Our empirical analysis suggests that inflation can take far longer to return to normal levels than most realize. Although transitory inflation is possible, it is hardly a sensible central expectation.

Bad news: history tells us that once the inflation genie is out of the bottle, it can take far longer to return to normal levels than most people realize. Those who expect inflation to fall rapidly in the coming year may well be correct.

But, history suggests that’s a ‘best quintile’ outcome. Few acknowledge the ‘worst quintile’ possibility, in which inflation remains elevated for a decade. Our work suggests that both tails are equally likely, at about 20% odds for each.

Useful pattern

We studied all cases where inflation surges above 4% in 14 OECD developed-economy countries from January 1970 through September 2022.[1] After a country’s inflation rate first exceeds 4%, we observe inflation’s behavior thereafter.

For each episode, we measure the time from the first crossing of the thresholds we study (4% to 20%, at intervals of 2%) until the next time inflation retreated to halfway back to zero. We found 52 instances when inflation rose above 4% for the 14 OECD economies in our sample, of which 6 instances proceed to exceed 20%.

We observe a useful pattern. When inflation first crosses the 4% threshold, often caused by a temporary exogenous shock, it usually reverses course; in 32 out of 52 cases; over 60% of the time inflation never reaches the next threshold of 6%. We call any case where inflation fails to reach the next threshold cresting inflation. That is the good news.

Next threshold

The bad news is at 6% and higher inflation, cresting inflation is the exception, not the rule: inflation usually marches to the next threshold. When inflation subsequently rises to the next threshold, we call these cases accelerating inflation. Indeed, once the 8% threshold is surpassed, as happened this year in the United States and much of Europe, inflation marched to the next threshold, and often well beyond, over 70% of the time.

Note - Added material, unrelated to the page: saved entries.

Estimates, from a fitted model

Columns: ML-estimated enthalpy of formation [eV per atom]; ML-estimated elastic modulus [gigapascals]; ML-estimated highest phonon frequency [cm⁻¹]; ML-estimated volume per atom [Å³]; ML-estimated Debye temperature θ_D [K]
Pd3W5 -0.04 289 244 15.33 330
IN (I4/mmm) 0.56 16.8 1090 27.9 121
MgRbF4 -3.1 51 501 14.72 316
K0.04Rb1.96TeCl6 -1.4 19.2 298 29.8 160
FeHf -0.29 239 201 15.66 365
Mo2Fe2O9 -1.8 83 963 14.46 376
Zn8TeSe7 -0.8 74 225 23.3 267
CoBaCl4 -2.0 30.5 303 26.0 202
TlHF2 -1.7 18.1 1488 15.92 146
BiSF -1.3 55 348 20.1 197
Sn2Gd2S7 -1.4 82 351 21.7 286
TeI2 -0.09 19.4 173 40.2 113
Co3Sn7 -0.11 150 237 18.97 309
NiCr3 0.04 262 305 11.73 522
ClF5 -0.71 13.1 879 14.99 184
Bi3Nb5 -0.09 109 237 21.3 201
In2Ag2S5 -0.49 47.8 345 21.9 210
V0.95Cr0.05S1.043 -1.1 167 390 14.36 450
Mo2.11Pt1.89 -0.30 393 230 14.98 411
MgGe3 -0.05 88 259 20.0 315
K7CuIr3Cl21 -1.4 18.2 355 25.7 160
Hf2Sb -0.65 122 212 21.7 207
Ga6SnS10 -0.9 53 411 22.8 275
Cu2AlNb (Fm-3m) -0.22 162 301 14.03 320
BrF -0.58 15.4 485 21.9 144
Co3Nd3Se7 -1.3 87 238 21.1 242
Mn2Ce -0.13 83 266 18.20 238
MgH2SeO5 -1.5 79 2611 10.55 440
CaH4Cl2Te2 -0.80 17.8 2279 21.9 165
W3Fe 0.07 355 291 14.65 360
SnCl -0.78 23.5 200 29.1 164
InZnLaO4 -2.6 144 661 13.79 401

The lesson we should take from this is not that inflation is destined to move to new highs in the months ahead (after all, nearly 30% of the time, it is, in fact, cresting!), but that we dismiss that possibility at our peril.

Next, we ask: ‘How long before inflation falls by half?’ Once inflation has reached the 4% threshold, our analysis suggests that for 20% of the time it takes a year or less to revert to ≤ 2% inflation (half of the 4% threshold). At the other extreme, 20% of the time, it takes 10 years or more to fall back to 2%!

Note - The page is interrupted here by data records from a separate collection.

B₀.₈₁Si₀.₁₉O₁.₅₉ glass / ML-r2SCAN with HSE06's shift (remark: a learned potential made the glass; this method failed a lab check) / estimated Tauc band gap: 8.04 eV
Ge₀.₁₁As₀.₆Te₀.₂₉ glass / ML-r2SCAN with HSE06's shift (remark: a learned potential made the glass; this method failed a lab check) / estimated Tauc band gap: 0.69 eV
amorphous Al45In29Sn26 oxide / ML-r2SCAN with HSE06's shift (remark: a learned potential made the glass; this method failed a lab check) / estimated Tauc band gap: 3.02 eV
calcium zirconium oxynitride glass (Zr/(Ca+Zr) = 0.49, N/(N+O) = 0.45) / ML-r2SCAN with HSE06's shift (remark: a learned potential made the glass; this method failed a lab check) / estimated Tauc band gap: 3.15 eV
Hf₀.₆₉Ti₀.₂Al₀.₁₁O₁.₉₄₅ glass / ML-r2SCAN with HSE06's shift (remark: a learned potential made the glass; this method failed a lab check) / estimated Tauc band gap: 4.32 eV
B₀.₅₃P₀.₂₄Si₀.₂₃O₁.₈₅₅ glass / ML-r2SCAN with HSE06's shift (remark: a learned potential made the glass; this method failed a lab check) / estimated Tauc band gap: 7.74 eV
amorphous Mo87B13 oxynitride with 62% N / ML-r2SCAN with HSE06's shift (remark: a learned potential made the glass; this method failed a lab check) / estimated Tauc band gap: 2.74 eV
Ge₀.₀₈As₀.₂₁Sb₀.₁₄S₀.₅₇ glass / ML-r2SCAN with HSE06's shift (remark: a learned potential made the glass; this method failed a lab check) / estimated Tauc band gap: 1.96 eV
Si₀.₅As₀.₁₅Te₀.₁₇S₀.₁₈ glass / ML-r2SCAN with HSE06's shift (remark: a learned potential made the glass; this method failed a lab check) / estimated Tauc band gap: 1.32 eV
Al₀.₄Ti₀.₃₄La₀.₂₆O₁.₆₇ glass / ML-r2SCAN with HSE06's shift (remark: a learned potential made the glass; this method failed a lab check) / estimated Tauc band gap: 4.53 eV
As₀.₂₂Te₀.₀₄S₀.₇₄ glass / ML-r2SCAN with HSE06's shift (remark: a learned potential made the glass; this method failed a lab check) / estimated Tauc band gap: 1.91 eV
silicon lanthanum oxynitride glass (La/(Si+La) = 0.31, N/(N+O) = 0.85) / ML-r2SCAN with HSE06's shift (remark: a learned potential made the glass; this method failed a lab check) / estimated Tauc band gap: 3.85 eV
amorphous Ti92Si8 oxide / ML-r2SCAN with HSE06's shift (remark: a learned potential made the glass; this method failed a lab check) / estimated Tauc band gap: 4.04 eV
La₀.₆₁Ga₀.₂₇Zr₀.₁₂O₁.₅₆ glass / ML-r2SCAN with HSE06's shift (remark: a learned potential made the glass; this method failed a lab check) / estimated Tauc band gap: 5.02 eV
hafnium zirconium oxynitride glass (Zr/(Hf+Zr) = 0.12, N/(N+O) = 0.41) / ML-r2SCAN with HSE06's shift (remark: a learned potential made the glass; this method failed a lab check) / estimated Tauc band gap: 3.33 eV
amorphous Ge21In11Te68 / ML-r2SCAN with HSE06's shift (remark: a learned potential made the glass; this method failed a lab check) / estimated Tauc band gap: 0.59 eV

The median result is a 2½-year wait before a modestly elevated 4% inflation falls below 2%. That is, we find that if inflation is cresting, 4% and 6% inflation revert by half (to 2% and 3%) in about a year. However, if inflation is accelerating, 6% inflation reverts to 3% in a median of about seven years, threatening an extended period of high inflation.

What is possible?

All of which invites the question: When inflation was already crossing 4% in April 2021 (2% of which was in the prior three months, which was an 8% annualized rate!), what were Powell and Yellen thinking in declaring the inflation transitory?

A cursory glance at history should have alerted the Fed that although transitory inflation is possible, it is hardly a sensible central expectation, and that their messaging and policy response should reflect the relatively high empirical risk that inflation would accelerate.

Is it possible that inflation will recede to 4% and then to 2% in the coming year or two? Of course it’s possible! History says it is unlikely. We are fools if we allow our hopes for a rapid dissipation of inflation to become our central expectation.

 Disclaimer: Please refer to our disclosures


[1] The countries include Australia, Canada, France, Germany, Great Britain, Italy, Japan, Netherlands, New Zealand, Norway, Spain, Sweden, Switzerland, and the United States. We excluded countries that were not developed early in our 52-year history.